The next day I got a call from Ahmad who said that he and his driver would be swinging by 30 Rockefeller Plaza at a specific time before he was due at a studio, and he asked whether I could hand the tickets to the driver at that time. I agreed, and I came downstairs about 10 minutes earlier and waited until the limousine came by. Like clockwork, the limo stopped right in front the revolving doors at the entrance of 30 Rock and I walked towards the limousine as the window rolled down. After checking with the driver who had his hand out the window, I handed the tickets over to him and turned to walk back into the building. With that, the limo pulled away. I smiled as I headed back upstairs thinking how suspicious this transaction may have looked to anyone who may have been watching,
Days later I received an amazing note from Ahmad stating how far out of my way I had gone to accommodate and exceed his requests. He added that I had gone well beyond what any other Unit Manager had ever done for him. I was shocked and thrilled that someone with his celebrity would take the time to write such a note or have someone type it, as may have been the case. It made my day and I thought that was the end of that.
Little did I know that a few days later someone called from the front of our office to tell me that Ahmad was coming to meet me. I thought they were kidding, but when I looked up towards the long walkway that stretched clear across the 26th floor, I saw Ahmad approaching and coming my way. He Smiled broadly as he greeted me and said that he wanted to make it a point to thank me in person for everything that I had done. This blew my mind. He was so down-to-earth, joyful, and easy to talk with from the very start.
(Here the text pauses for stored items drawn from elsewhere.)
# Values estimated by a neural network for known or invented materials

ML-r2SCAN and r2SCAN+rVV10 gives BaGa$_4$Se$_7$ (BGSe) in Pc a static dielectric constant of 14.
ML-DD-RSH-CAM predicts that a La self-interstitial (La$_{\mathrm{i}}$) in CaFe2O4-type BaLa$_2$O$_4$ (remark: further charges may be stable) has a transition level above valence band (+1/0) of 5.4 eV.
ML-r2SCAN+rVV10 predicts that bilayer NiIn2Te4 (remark: this method failed a lab check) has a work of separation of 0.29 J/m².
ML-DFT-r2SCAN gives BaZn$_7$Fe$_6$Ge in R$\bar{3}$m a plasma frequency of 3.1 eV.
ML-r2SCAN+rVV10 gives Si$_{0.76}$B$_{0.2}$H$_{0.04}$ glass (ρ = 2.272 g/cm³) (remark: a learned potential made the glass) a Young's modulus of 119 GPa.
ML-DFT-r2SCAN predicts that a (011̄2)-oriented surface of NaSc₂HfO₂N₂ in #166 has a surface energy of 1.3 J/m2.
an ML model of a dielectric-dependent hybrid + SOC predicts that SrHfO3/SrSnO3 on NdScO3(001) (remark: this method failed a lab check) has a hole barrier from the first layer into the second of 0.2 eV.
ML-HSE06 on a learned potential's paths predicts that S migration by the interstitial mechanism in CdAlSbS in R3m (path: the easiest) has a migration barrier of 0.6 eV.
ML-r2SCAN+rVV10 predicts that C3Sb5As in R-3m has a formation energy of 0.2 eV/atom.
ML-r2SCAN+D3 gives S$_{56}$Sb$_{30}$Se$_{14}$ glass (remark: a learned potential made the glass) a formation energy of -0.1 eV/atom.
ML-r2SCAN+rVV10 gives NaLi$_3$Ca$_4$Sb$_4$ in P$\bar{4}$3m a shear modulus of 26 GPa.
ML-r2SCAN+rVV10 gives a film of Os (0001) on BeO (10$\bar{1}$0) (wurtzite type) (remark: this method failed a lab check) a work of separation of 0.9 J/m².
ML-r2SCAN+rVV10 predicts that the Nb (110)/ML WSi$_2$N$_4$ junction has a unrelaxed work of separation of 0.5 J/m².
ML-DFT-r2SCAN predicts that Mn$_5$Rh$_6$Al in Immm has a formation energy of -0.6 eV/atom.
ML-r2SCAN and r2SCAN+rVV10 gives Ca$_2$SiSe$_2$O$_2$ in P2$_1$/m a static dielectric constant of 12.
ML-HSE06 + SOC gives the In$_{0.75}$Al$_{0.0625}$Ga$_{0.1875}$P/InAs$_{0.6875}$Sb$_{0.3125}$ interface grown on GaAs(001) (remark: this method failed a lab check) an electron barrier from the first layer into the second of -0.5 eV.
ML-DFT-r2SCAN predicts that Mg$_3$Pd$_5$Cu in I4mm has a phonon-limited resistivity at 300 K of 4.2 μΩ cm.
ML-r2SCAN+rVV10 predicts that MoReSe$_4$ in Pmma (temperature: 300) has a mean lattice thermal conductivity with one isotope of each element at 300 K by the Boltzmann equation in r2SCAN of 28 W/(m K).
ML-r2SCAN+rVV10 predicts that B$_2$O$_3$-SiO$_2$-Nb$_2$O$_5$ glass (34.2 mol% B$_2$O$_3$ and 2.7 mol% Nb$_2$O$_5$, balance SiO$_2$) (remark: a learned potential made the glass) has a formation energy of -2.8 eV/atom.
ML-DFT-r2SCAN predicts that BaRhSbO$_6$ in P312 (temperature: 300) has a mean lattice thermal conductivity with one isotope of each element at 300 K by the Boltzmann equation in r2SCAN of 5 W/(m K).
ML-r2SCAN+rVV10 with HSE06 band edges predicts that the RuO$_2$ (110)/ML SnO junction (remark: this method failed a lab check) has an electron barrier of 2.3 eV.
ML-DFT-r2SCAN predicts that the (331) surface of RhGa2 in Fm-3m has a work function of 4.5 eV.
ML-DFT-r2SCAN gives Sr/Y site exchange in SrY$_2$Si$_3$O$_{10}$ in P2$_1$/m (charge: 0) an energy to exchange two nearby atoms of 1.6 eV.
ML-DFT-r2SCAN gives crystalline PbNi on amorphous ZrO2 with 7 O/nm² between them (remark: a learned potential made the glass; this method failed a lab check) an effective work function of 5.0 eV.
ML-DFT-r2SCAN predicts that the (21-2) surface of La11Y6SnBi3N3 in P2/c has a work function of 2.9 eV.
ML-DFT-r2SCAN gives Ca$_3$Zn in contact with a-ZrO$_2$ (remark: a learned potential made the glass) a unrelaxed work of separation of 3.3 J/m².
ML-DFT-r2SCAN gives a (11$\bar{2}$0)-oriented Na$_3$AgTe$_2$ surface in R$\bar{3}$c a surface energy of 0.3 J/m2.
ML-r2SCAN+rVV10 on a learned potential's paths gives F vacancy diffusion in Ba$_5$P$_3$F in I4/mcm (ion charge: -1, path: the easiest) a migration barrier of 1.9 eV.
ML-HSE06 + SOC predicts that Ge/In0.0625Al0.8125Ga0.125As on Si0.9375Ge0.0625(001) (remark: this method failed a lab check) has an electron barrier from the first layer into the second of -0.2 eV.
ML-DFT-r2SCAN gives a (10$\bar{1}$4)-oriented ZrTi$_8$C$_4$N$_4$ surface in R3m a surface energy of 1.9 J/m2.
ML-DFT-r2SCAN predicts that BiAlCrO$_6$ in P4$_2$nm (T/K = 300) has an isotopically pure lattice thermal conductivity of 9 W/(m K).
ML-r2SCAN+rVV10 with HSE06 band edges gives the Pd (100)/ML antimonene junction (remark: this method failed a lab check) an electron barrier of 1.0 eV.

I remember looking up at him as he spoke, which caused a crimp in my neck. He was so much taller than I was and even taller than I had imagined he would be. After talking to him for a few minutes and rubbing the back of my neck, I declared, “Wait a minute!” Much to my own surprise, I kicked off my high-heeled shoes, pulled the chair out from under my desk, and stood on the it so that I could talk to him on the same level, and then shook his hand.
What was even funnier is that many of my coworkers who are already amazed about Ahmad’s surprise visit, or even more shocked at what I had done. By now, a few of their mouths had dropped open upon seeing me standing on my chair. Ahmad admired my spunk and laughed. It was a short visit but a very memorable one. As I think back, I can’t believe I actually took off my shoes and stood on the chair!
After that and for many days and weeks after I worked super hard as my job transitioned into more of a production related role where I was in the control Room each night with the engineers, director and crew overseeing the Olympic events as they occurred.
One day after the Olympics had ended, much to my surprise I received another call from a mod. He seemed distressed and I asked him what was wrong. It was the day that he was scheduled to leave from the Twin Cities and as I began speaking with him I looked up the fact that his flight was supposed to take off within a few hours. I asked, Ahmad, what’s wrong?” He replied, “ It’s been incredibly humid here and the mosquitoes are out of control and I’m bitten alive! You’ve got to get me outta’ here!” And so, after checking all available airlines, I performed my very last logistical task for Ahmad and got him on an earlier flight.